You may recall from high school or college math that pi, π, is the ratio of the circumference of a circle (called C) to its diameter (called D).

π = C / D

This value is roughly 3.14159, though in today’s computer age it’s been calculated to over a trillion digits. For my high school and college math and physics I memorized it to five places, 3.14159, though in a feat of geekdom I memorized it out to twenty decimal places last pi day (March 14 of every year). But its value was estimated pretty accurately by the ancients. Archimedes (third century BC) showed it to lay between 223/71 and 22/7. Egyptians even further back (c. 1650 BC) used 256/81, or 3.16049, for π.

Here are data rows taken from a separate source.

{"formula": "YRh3Cu2", "sg": "No. 191", "case": "neutral copper on the rhodium site, 36-atom cell", "xc": "r2SCAN", "mean outward shift of the defect site's first shell of neighbours [Å]": -0.037, "largest shift of a host atom [Å]": 0.065}
{"formula": "Zr3Ti2Pt3", "sg": "No. 193", "case": "neutral titanium monovacancy, 32-atom cell", "xc": "r2SCAN", "mean outward shift of the defect site's first shell of neighbours [Å]": -0.062, "largest shift of a host atom [Å]": 0.341}
{"formula": "TiPt12In3", "sg": "No. 123", "case": "neutral platinum monovacancy (site 3 of 5), 32-atom cell", "xc": "r2SCAN", "mean outward shift of the defect site's first shell of neighbours [Å]": -0.013, "largest shift of a host atom [Å]": 0.030}
{"formula": "Ti2TaSb", "sg": "No. 131", "case": "neutral antimony monovacancy, 32-atom cell", "xc": "r2SCAN", "mean outward shift of the defect site's first shell of neighbours [Å]": -0.003, "largest shift of a host atom [Å]": 0.052}
{"formula": "Ba3Ti2SnO9", "sg": "No. 164", "case": "neutral titanium monovacancy, 30-atom cell", "xc": "r2SCAN", "mean outward shift of the defect site's first shell of neighbours [Å]": 0.208, "largest shift of a host atom [Å]": 0.297}
{"formula": "ZrSn2O6", "sg": "No. 162", "case": "neutral oxygen monovacancy, 27-atom cell", "xc": "r2SCAN", "mean outward shift of the defect site's first shell of neighbours [Å]": -0.053, "largest shift of a host atom [Å]": 0.159}
{"formula": "Mo4S2Se5Te", "sg": "No. 6", "case": "neutral tellurium on the molybdenum site (next to 2 S, 3 Se and 1 Te), 24-atom cell", "xc": "r2SCAN+D3(BJ)", "mean outward shift of the defect site's first shell of neighbours [Å]": 0.220, "largest shift of a host atom [Å]": 0.362}
{"formula": "Sc2SbTe", "sg": "No. 166", "case": "neutral antimony monovacancy, 28-atom cell", "xc": "r2SCAN", "mean outward shift of the defect site's first shell of neighbours [Å]": 0.061, "largest shift of a host atom [Å]": 0.068}
{"formula": "Fr2MgH4", "sg": "No. 139", "case": "neutral magnesium monovacancy, 63-atom cell", "xc": "r2SCAN", "remark": "doubtful: the cell's symmetry or starting geometry may have kept it from a lower structure", "mean outward shift of the defect site's first shell of neighbours [Å]": 0.472, "largest shift of a host atom [Å]": 0.635}
{"formula": "HfWTi2O8", "sg": "C222", "case": "neutral O vacancy (next to 1 Hf and 2 Ti), 36-atom cell", "xc": "r2SCAN", "mean outward shift of the defect site's first shell of neighbours [Å]": 0.026, "largest shift of a host atom [Å]": 0.116}
{"formula": "SnGe10Si", "sg": "P3m1", "case": "neutral Ge vacancy (site 3 of 10), 48-atom cell", "xc": "r2SCAN", "mean outward shift of the defect site's first shell of neighbours [Å]": -0.285, "largest shift of a host atom [Å]": 0.449}
{"formula": "Ta2NbMoCo8", "sg": "No. 156", "case": "neutral tantalum monovacancy (next to 12 Co, 1 Mo and 3 Nb), 36-atom cell", "xc": "PBEsol", "mean outward shift of the defect site's first shell of neighbours [Å]": -0.042, "largest shift of a host atom [Å]": 0.306}
{"formula": "Mg4IrCu3", "sg": "No. 123", "case": "neutral iridium monovacancy, 32-atom cell", "xc": "r2SCAN", "mean outward shift of the defect site's first shell of neighbours [Å]": -0.018, "largest shift of a host atom [Å]": 0.116}
{"formula": "CoAl11", "sg": "P-3m1", "case": "neutral Al-on-Co antisite, 48-atom cell", "xc": "PBEsol", "mean outward shift of the defect site's first shell of neighbours [Å]": 0.157, "largest shift of a host atom [Å]": 0.168}
{"formula": "CaAu2", "sg": "No. 74", "case": "neutral calcium monovacancy, 24-atom cell", "xc": "r2SCAN", "mean outward shift of the defect site's first shell of neighbours [Å]": -0.015, "largest shift of a host atom [Å]": 0.149}
{"formula": "Ir4Ga3Al", "sg": "No. 123", "case": "neutral aluminum on the gallium site (site 1 of 2), 32-atom cell", "xc": "r2SCAN", "mean outward shift of the defect site's first shell of neighbours [Å]": -0.012, "largest shift of a host atom [Å]": 0.016}
{"formula": "La2NiIn10", "sg": "No. 139", "case": "neutral lanthanum monovacancy, 26-atom cell", "xc": "r2SCAN", "mean outward shift of the defect site's first shell of neighbours [Å]": -0.011, "largest shift of a host atom [Å]": 0.117}
{"formula": "Rh3Ni5", "sg": "No. 119", "case": "neutral rhodium monovacancy (next to 10 Ni and 2 Rh), 32-atom cell", "xc": "r2SCAN", "mean outward shift of the defect site's first shell of neighbours [Å]": -0.041, "largest shift of a host atom [Å]": 0.111}
{"formula": "AgCu4F8", "sg": "C2/m", "case": "neutral Cu vacancy (site 2 of 2), 26-atom cell", "xc": "r2SCAN", "mean outward shift of the defect site's first shell of neighbours [Å]": 0.171, "largest shift of a host atom [Å]": 0.267}
{"formula": "Ba3Sc2WO9", "sg": "No. 164", "case": "neutral oxygen monovacancy (next to 2 Sc), 30-atom cell", "xc": "r2SCAN", "mean outward shift of the defect site's first shell of neighbours [Å]": 0.168, "largest shift of a host atom [Å]": 0.170}
{"formula": "Sr3Mg2In9", "sg": "No. 12", "case": "neutral magnesium monovacancy, 28-atom cell", "xc": "r2SCAN", "mean outward shift of the defect site's first shell of neighbours [Å]": -0.060, "largest shift of a host atom [Å]": 0.177}
{"formula": "Li2PdBr6", "sg": "No. 162", "case": "neutral bromine on the lithium site, 27-atom cell", "xc": "r2SCAN+D3(BJ)", "mean outward shift of the defect site's first shell of neighbours [Å]": 0.316, "largest shift of a host atom [Å]": 0.321}
{"formula": "InAl3As4", "sg": "No. 156", "case": "neutral aluminum monovacancy (site 3 of 3), 32-atom cell", "xc": "r2SCAN", "mean outward shift of the defect site's first shell of neighbours [Å]": 0.023, "largest shift of a host atom [Å]": 0.223}
{"formula": "GeSiO4", "sg": "No. 7", "case": "neutral silicon on the germanium site, 24-atom cell", "xc": "r2SCAN", "mean outward shift of the defect site's first shell of neighbours [Å]": -0.126, "largest shift of a host atom [Å]": 0.166}
{"formula": "Ga3Al4PAs6", "sg": "No. 8", "case": "neutral arsenic monovacancy (site 2 of 6), 28-atom cell", "xc": "r2SCAN", "mean outward shift of the defect site's first shell of neighbours [Å]": -0.296, "largest shift of a host atom [Å]": 0.434}
{"formula": "Hf3NbMo2N6", "sg": "No. 146", "case": "neutral hafnium monovacancy (site 1 of 3), 48-atom cell", "xc": "r2SCAN", "mean outward shift of the defect site's first shell of neighbours [Å]": 0.088, "largest shift of a host atom [Å]": 0.272}
{"formula": "MgCu8In3", "sg": "P3m1", "case": "neutral In vacancy (next to 12 Cu, 3 In and 1 Mg), 36-atom cell", "xc": "r2SCAN", "mean outward shift of the defect site's first shell of neighbours [Å]": -0.060, "largest shift of a host atom [Å]": 0.402}
{"formula": "ScGaN2", "sg": "No. 12", "case": "neutral nitrogen monovacancy (next to 2 Ga and 4 Sc), 32-atom cell", "xc": "r2SCAN", "mean outward shift of the defect site's first shell of neighbours [Å]": 0.011, "largest shift of a host atom [Å]": 0.109}
{"formula": "Ag2SbBS4", "sg": "No. 31", "case": "neutral boron on the sulfur site (site 1 of 3), 32-atom cell", "xc": "r2SCAN", "mean outward shift of the defect site's first shell of neighbours [Å]": -0.041, "largest shift of a host atom [Å]": 0.603}
{"formula": "Ba2LuInSe5", "sg": "No. 4", "case": "neutral lutetium on the barium site (site 2 of 2), 36-atom cell", "xc": "r2SCAN", "mean outward shift of the defect site's first shell of neighbours [Å]": -0.223, "largest shift of a host atom [Å]": 0.354}
{"formula": "Nb4GaTe6Se2", "sg": "No. 44", "case": "neutral tellurium on the selenium site, 26-atom cell", "xc": "r2SCAN", "mean outward shift of the defect site's first shell of neighbours [Å]": 0.049, "largest shift of a host atom [Å]": 0.163}
{"formula": "KGdPdO3", "sg": "No. 12", "case": "neutral gadolinium monovacancy, 36-atom cell", "xc": "PBEsol", "mean outward shift of the defect site's first shell of neighbours [Å]": 0.261, "largest shift of a host atom [Å]": 0.341}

The amazing thing about π, to me, is that it creeps up just about everywhere you look in mathematics and physics. You use it to calculate the areas of circles and spheres and the volumes of spheres, in trigonometry and in surveying. In physics you see it in the equations of electricity and magnetism to cosmology and quantum mechanics. It got to the point where one day a few years ago I wondered almost out loud (I try not to talk math out loud when my wife is present) how this simple ratio of a circle found its way into just about all the hard sciences. Then, shortly thereafter, I read that π is not the ratio of C / D. Well, yeah, that’s one of its properties, but only one. Our friend π is a component of this physical universe that manifests itself (its properties) in hundreds of ways in various disciplines of thought.

Wow. That blew my mind.

But I just happened across a story about π that I remember reading a couple years back. I think you’ll like it.

It seems that sometime around the end of the 19th century, 1897, I think, an amateur mathematician by the name of Dr. E. J. Goodwin in Indiana believed he had discovered a unique property about π. But instead of contacting famous mathematicians or mathematical journals or even his local math club, he decided to take it to his state senator and persuaded him to introduce the following bill: Be it enacted by the General Assembly of the state of Indiana, that it has been found that a circular area is equal to the square on a line equal to the quadrant of the circumference. Long story short, this produces a value of π to be exactly … 4.

The bill was never enacted, thanks in part to press attention after some non-partisan mathematicians discovered the flawed formulations.